Compared to other industries, most training companies collect huge quantities of feedback. For them, the challenge has always been not so much how to collect feedback, but what to do with it all! The key thing is to start with the end in mind. If you're serious about continuous improvement, then you need to start by deciding how you're going to measure your success. This could be a simple average star rating for your courses but a more useful measure is Net Promoter Score (NPS).
Net Promoter Score (NPS)
If you're unfamiliar with NPS, it's an established method of analysing responses to a question that's often found on feedback forms: "On a scale of 0-10, how likely are you to recommend us?". The way it works is that scores of six or less are treated as negative. These are you detractors. Scores of 9 or 10 are your fans; and scores of 7 or 8 are neutral. NPS is calculated by taking your overall percentage of fans and subtracting the overall percentage of detractors.
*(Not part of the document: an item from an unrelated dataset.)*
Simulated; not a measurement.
{"formula": "CsP2IO8", "space_group": "C2/m", "property": "band gap", "method": {"name": "HSE06, without phonons or spin–orbit coupling, but for the values that name the coupling", "program": "dft", "known_error": "In our tests on 150 semiconductors to which it gave 1 to 4 eV, HSE06 missed the measured gap by 0.3 eV on average, and was up to about 1 eV too narrow in ionic ones."}, "notes": ["HSE06's band edges were sought on its k-mesh, at points where the ground state's bands lie at or near their edges, and where its own levels pointed to a narrower gap. So a place that symmetry doesn't fix is usually taken from those bands, and is only rough.", "The change that spin–orbit coupling makes to the gap is from HSE06 made self-consistent with it.", "In our tests on 16 gaps under 4 eV, HSE06 with the coupling was 0.2 eV narrower than measured on average, and it can be 1 eV narrower in an ionic crystal.", "Coordinates of k are in the reciprocal axes of the conventional cell."], "values": {"band_gap_eV": 3.66, "gap_type": "indirect", "valence_top_at": "near k = (0, 0.4, 0.5)", "conduction_bottom_at": "zone-boundary point k = (1, 0, −0.5)", "least_direct_gap_eV": 3.94, "least_direct_gap_at": "zone-boundary point k = (0, 0, 0.5)", "band_gap_with_spin_orbit_eV": 3.37, "least_direct_gap_with_spin_orbit_eV": 3.58}, "structure": {"cell": {"a": 8.324, "b": 5.35, "c": 8.983, "beta": 96.42}, "sites": [["Cs", "2a", 0, 0, 0], ["P", "4i", 0.3764, 0, 0.6886], ["I", "2c", 0, 0, 0.5], ["O", "4i", 0.2482, 0, 0.5469], ["O", "4i", 0.3151, 0, 0.8367], ["O", "8j", 0.0139, 0.2649, 0.33]], "relaxed_in": "r²SCAN", "starting_structure": "a calculated one from the Alexandria database"}, "ground_state": {"method": "r²SCAN", "program": "dft", "energy_above_hull_meV_per_atom": 29, "band_gap_eV": 2.92, "band_gap_with_spin_orbit_eV": 2.66, "magnetic_order": "none"}, "run_times": {"this_property": ["HSE06 single point with band energies, 2 runs (12 atoms): 8 s (18 k-points, bands at 3 k-points) and 15 s (50 k-points, bands at 8 k-points) on 16 vCPUs (AMD EPYC).", "HSE06+SOC single point with band energies (12 atoms, 18 k-points, bands at 3 k-points): 51 s on 16 vCPUs (AMD EPYC).", "Together these used 20 vCPU-minutes."]}}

Neutral scores are ignored. So your NPS can vary between +100 and -100 and the rule of thumb is that you want your NPS score to be positive, meaning that you have more fans than detractors. For more about what NPS score you should be looking to achieve, see here.
Set targets and report against them
Whatever metric you choose to use, if you want people to care about quality, then you need to make a lot of noise about it within your company. And do so on a regular basis. There's nothing worse than a quality initiative that fizzles out. If that happens, there's a real danger that people take a cynical view that it was just a passing fad and that quality actually drops as a result. Keeping a quality initiative going can be hard work which is why it's best not to be too ambitious to start with - you can always expand it later.
Lead and Lag indicators
Although NPS is a good way to report on the quality of the service you're providing, if it's low or starts to fall, it tells you nothing about what the underlying problem is, let alone what to do about it. And because whatever has caused the drop has already happened, it's too late to do anything about it. For this reason, NPS is referred to as a Lag indicator.
By contrast, Lead indicators are about measuring underlying behaviours exhibited by your team that you believe will lead to a good outcome. For example, you might take the view that if your instructors were to spend time, sitting in on each others courses, they would be able to swop tips and learn from each other; and that the result would be more satisified customers. This would be a Lead indicator. The way to test the theory would be to introduce the new behavious, measure how much time was being spent in this way and then see whether this led to a higher NPS in the following weeks and months. If it made a difference then you could encourage more of the same; and if it made no difference you could consider what else might make a difference and track in the same way.
Share your results
Having set targets and measured results against them, you now need to share your results. There's evidence to support the notion that even if you do nothing else, simply publishing your performance actually causes positive behavioural changes. But regardless of that, being transparent about performance and sharing it widely whether good or bad, is something to be encouraged. It allows you to learn from mistakes, celebrate success and get everyone aligned on initiatives to improve even more.
Make it matter
The ultimate way to make feedback matter is to introduce a carrot and stick approach to get people to behave in the way that you think will be most beneficial for the business. One Coursecheck customer goes as far as bonusing every member of staff - not just the trainers - on the NPS score for the month. And guess what? Everyone is extremely interested in what that score is, and surprise, surprise, it's invariably very good indeed.